Thursday, September 13, 2007

 

Get Ready for a Syrupy Post


Don't say I didn't warn you.

Today is my last day off. Tomorrow, my primary role will once again shift back to income winner. I comfort my self by remembering that I still will have so much time with my family...weekends, vacations, etc.

When I returned to work after Corrie and Jack were born, it was hard, but this time its different. As I left my wife and infant son napping on the couch moments ago, I know that this time of our life is almost certainly over. I will have no more 3 week olds of which to speak. I will never again have the privilege of sleeping with such a tiny creature stuck to my chest, and having it be my child. I won't see the look in my daughter's eyes again that she had when we showed Wesley to her for the first time. I won't again hear my two year old boy stumble over trying to pronounce his little brother's name.

Of course I know that anything can happen. But the point is that Steph and I think this time of our life should come to a close. We have had such a great time welcoming these three lives into our family, and now, for the first time, we think we have a picture of what our family will finally look like.
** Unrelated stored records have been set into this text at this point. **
{"formula": "monoclinic BaSnTe3", "sg": "C2/m, monoclinic", "xc": "r2SCAN+rVV10", "first-neighbor distance r(Sn–Te) [Å]": 2.73, "first-neighbor distance r(Ba–Te) [Å]": 3.54}
{"formula": "tetragonal Mg3In4", "sg": "I4/mmm, tetragonal", "xc": "r2SCAN", "first-neighbor distance r(Mg–In) [Å]": 3.00}
{"formula": "cubic U3Sb4", "sg": "I-43d, cubic", "xc": "r2SCAN+rVV10", "first-neighbor distance r(U–Sb) [Å]": 3.14}
{"formula": "monoclinic KTi2Br6", "sg": "C2/m, monoclinic", "xc": "r2SCAN+U+rVV10", "first-neighbor distance r(Ti–Br) [Å]": 2.61, "first-neighbor distance r(K–Br) [Å]": 3.20}
{"formula": "Mg3HgBr8", "sg": "R-3m", "xc": "r2SCAN+rVV10", "first-neighbor distance r(Mg–Br) [Å]": 2.68, "first-neighbor distance r(Hg–Br) [Å]": 2.80}
{"formula": "monoclinic Sr2ScSbO6", "sg": "C2/m, monoclinic", "xc": "r2SCAN", "first-neighbor distance r(Sb–O) [Å]": 1.98, "first-neighbor distance r(Sc–O) [Å]": 2.09, "first-neighbor distance r(Sr–O) [Å]": 2.54}
{"formula": "orthorhombic RbLaZnS3", "sg": "Cmcm, orthorhombic", "xc": "r2SCAN+rVV10", "first-neighbor distance r(Zn–S) [Å]": 2.30, "first-neighbor distance r(La–S) [Å]": 2.87, "first-neighbor distance r(Rb–S) [Å]": 3.37}
{"formula": "orthorhombic ZrNiAs", "sg": "Pnma, orthorhombic", "xc": "r2SCAN", "first-neighbor distance r(Ni–As) [Å]": 2.36, "first-neighbor distance r(Zr–As) [Å]": 2.77}
{"formula": "Gd4Si2O7S3", "sg": "I41/amd", "xc": "r2SCAN", "first-neighbor distance r(Si–O) [Å]": 1.62, "first-neighbor distance r(Gd–O) [Å]": 2.32, "first-neighbor distance r(Gd–S) [Å]": 2.79}
{"formula": "MgZr2Pt9", "sg": "P4/mmm", "xc": "r2SCAN", "first-neighbor distance r(Zr–Pt) [Å]": 2.79, "first-neighbor distance r(Mg–Pt) [Å]": 2.80, "Pt–Pt nearest-neighbor distance [Å]": 2.80}
{"formula": "tetragonal Hf2IrAu3", "sg": "P4mm, tetragonal", "xc": "r2SCAN", "first-neighbor distance r(Hf–Ir) [Å]": 2.79, "first-neighbor distance r(Hf–Au) [Å]": 2.80, "Au–Au nearest-neighbor distance [Å]": 2.84, "first-neighbor distance r(Ir–Au) [Å]": 2.84}
{"formula": "MnIrO4", "sg": "Pnc2", "xc": "r2SCAN+U", "first-neighbor distance r(Mn–O) [Å]": 1.92, "first-neighbor distance r(Ir–O) [Å]": 1.97}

Formula & Space group & System & Theory & Calculated E$_g$ [eV] & measured \\
\hline
Sr$_2$FeCoN$_4$ & Cmc2$_1$, orthorhombic & - & HSE & 0.00 & - \\
Sc$_4$Ag$_2$MgCu & Amm2, orthorhombic & - & GGA-PBEsol & 0.00 & - \\
Al$_4$PAs$_2$Sb & I$\bar{4}$2m, tetragonal & (100) facet, 11.5 Å thin film & GGA-PBEsol & 0.31 & - \\
CaAu$_3$Zn$_3$ & - & (0001) slab, thickness t ≈ 10 Å (ordered-cell indices), Ba substitution at the outermost Ca sites & HSE & 0.00 & - \\
TmVO4 & I41/amd & (110) surface, 5.0 Å film & GGA-PBEsol & 0.00 & bulk TmVO4 (I41/amd): band gap 3.7 eV (optical measurement) \\
MgZrSb & - & (001) slab, thickness t ≈ 7 Å (ordered-cell indices), Zn substitution at the outermost Mg sites & r²SCAN & 0.00 & - \\
Na$_2$ScSbSe$_3$S & Pm, monoclinic & - & HSE & 1.90 & - \\
HfTeSCl$_2$ & Cm, monoclinic & - & r²SCAN+D3(BJ) & 0.70 & - \\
{"formula": "amorphous In-Ga-Zn oxide (In:Ga:Zn = 2:3:1)", "case": "Zn atom (bonded to 4 O; 3.92 Å from the defect) at an O vacancy holding one H (charge -1; as H on metal; the missing O was bonded to 1 In, 2 Ga and 1 Zn; nearest metals Zn at 1.5 Å, Ga at 1.8 Å, Ga at 2.1 Å, Zn at 2.6 Å and In at 3.6 Å)", "xc": "DFT (r2SCAN)", "remark": "not checked against measurements; a learned potential made the glass; metals trap two of the electrons, and in HSE06 such forms are almost never as stable as charge +1; without the cell's charged background, about 0.2 eV higher per unit of positive charge; with the core hole its sign may differ", "initial-state Zn 1s binding energy relative to the average for zinc in the defect-free film [eV]": -0.06, "initial-state chemical shift of the Zn 1s XPS binding energy from the same atom's defect-free value [eV]": -0.23}
{"formula": "3C-carborundum", "case": "tantalum substituting for silicon (Ta_Si), N_defect = 1e20 cm^-3, charge state +1, free-carrier scattering omitted", "xc": "HSE06 (partly with r2SCAN force constants) + T-matrix and Boltzmann transport", "remark": "the same calculation in r2SCAN missed its lab check on dopants that give free carriers; from a small supercell, whose images affect the defect strongly", "κ_L (300 K, defect mass perturbation only) [W/(m K)]": 182}
{"formula": "Na1 Sn5", "sg": "P-42_1m", "xc": "DFT (r2SCAN)", "lattice parameter a [angstrom]": 6.342, "c-axis length [angstrom]": 8.962, "experiment": "a = 6.285, c = 8.794 Å"}
{"formula": "PtSi", "sg": "Pnma", "case": "free-standing 0.45 nm diameter [100] nanowire, 6 atoms per repeat, as Pt3Si3", "xc": "PBEsol on rescaled r2SCAN geometries", "remark": "not checked against measurements; partly reconstructed from the ideal cut", "formation energy per atom relative to the parent bulk crystal at 0 K [eV/atom]": 1.569, "surface excess energy based on nominal area at 0 K [J m-2]": 1.90}
{"formula": "Pb-substituted anatase TiO2 with 1 Pb on the Ti sublattice and 1 vacancy on the O sublattice per 8 f.u.", "case": "T = 0 K, single domain, strain fixed at the zero-stress geometry, most favorable configuration found, SG Cm, ideal anatase cell axes, a ≤ b", "xc": "DFT (PBEsol)", "remark": "the same calculation in r2SCAN+rVV10 missed its lab check; the anatase cell is partly reconstructed; the cell is polar, so this may be a frozen ferroelectric's response", "ε_r along a between E = −1 and +1 MV/cm": 41.3, "electric-field-induced polarisation in the a direction at 1 MV/cm [μC/cm²]": 3.56, "energy storage density (ESD) for a field of 1 MV/cm parallel to a [J/cm³]": 1.74}
{"formula": "amorphous GaZnO_x (Ga/Zn = 5/1)", "case": "Zn atom (neighbours O at 1.97, 1.98, 1.99, 2.20 and 2.33 Å; nearest metal Ga at 2.90 Å; 4.15 Å from the defect) at an O vacancy holding one H (charge 0; as H on metal; the missing O was bonded to 2 Ga and 1 Zn; nearest metals Ga at 1.7 Å, Ga at 1.8 Å, Zn at 2.4 Å, Ga at 2.9 Å and Ga at 3.1 Å)", "xc": "HSE06 on r2SCAN geometries", "remark": "a learned potential made the glass; this form is never the stable one in HSE06", "atomic s spin population ρ_s in the PAW sphere [electrons]": 0.002, "α minus β p-electron population in the atom's PAW sphere [electrons]": 0.002, "d-projected spin population within the atomic PAW sphere [electrons]": 0.001}
{"formula": "C", "sg": "Fd-3m", "case": "Cu on C's site, charge +1, spin 1, about C3v symmetry, nucleus: C with 4 C at 1.52 to 1.55 Å, 3.92 Å from the atom with the most spin, mean of 6 alike", "xc": "r2SCAN on HSE06 geometries", "remark": "in a test radical the isotropic part was over 25% off the all-electron value", "carbon-13 contact hyperfine coupling [MHz]": 14.1, "¹³C anisotropic hyperfine parameter b (A∥ = a + 2b) [MHz]": 2.55}
{"formula": "bare Rh(111) surface", "case": "surface Rh atom (bonded to 9 Rh, and to O of the adsorbate; 0.1 Å above the adsorbate-free surface's top heavy atom; one of 3 alike) beside intact adsorbed O2, adsorption density 1.01 nm⁻²", "xc": "r2SCAN+rVV10", "shortest Rh–Rh bond length [angstrom]": 2.66, "d_max(Rh–Rh) [angstrom]": 2.74, "bond length between surface Rh and adsorbate O [angstrom]": 2.08}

But these initial weeks are always indescribable because they are so many things: momentous, quiet, tiring, confusing, emotional, fleeting. And because there is nothing else like them, it is addictive and you want it again. With Corrie and Jack, I assumed I would have it again. This time, I assume the opposite.

He already seems so big. He already isn't sleeping as much. He already is becoming his own little person. He has been baptized, he has lost his cord, he is eating well. Soon, he will smile. He will roll over. He will crawl. He will walk. Eventually, all three of these people will become men and women, and I hope that they are to able to follow Christ with all of their hearts. But there was a time when it was all quite simple. When all they wanted was milk, a clean diaper, and a person to snuggle.

I look forward to many adventures with my wife after my children are grown. Europe. Australia. New York. All the things that we cannot do because we have little children. But my hope is that when we lift that first glass of Bordeaux in Paris, that we can look at each other and realize that the greatest adventure we ever knew together was those three little ones. For however far and wide we may roam, the simple and awesome experience of holding our newborns can never eclipse any of it.

Comments:
Joel, I am always so blessed by your posts. We love you guys.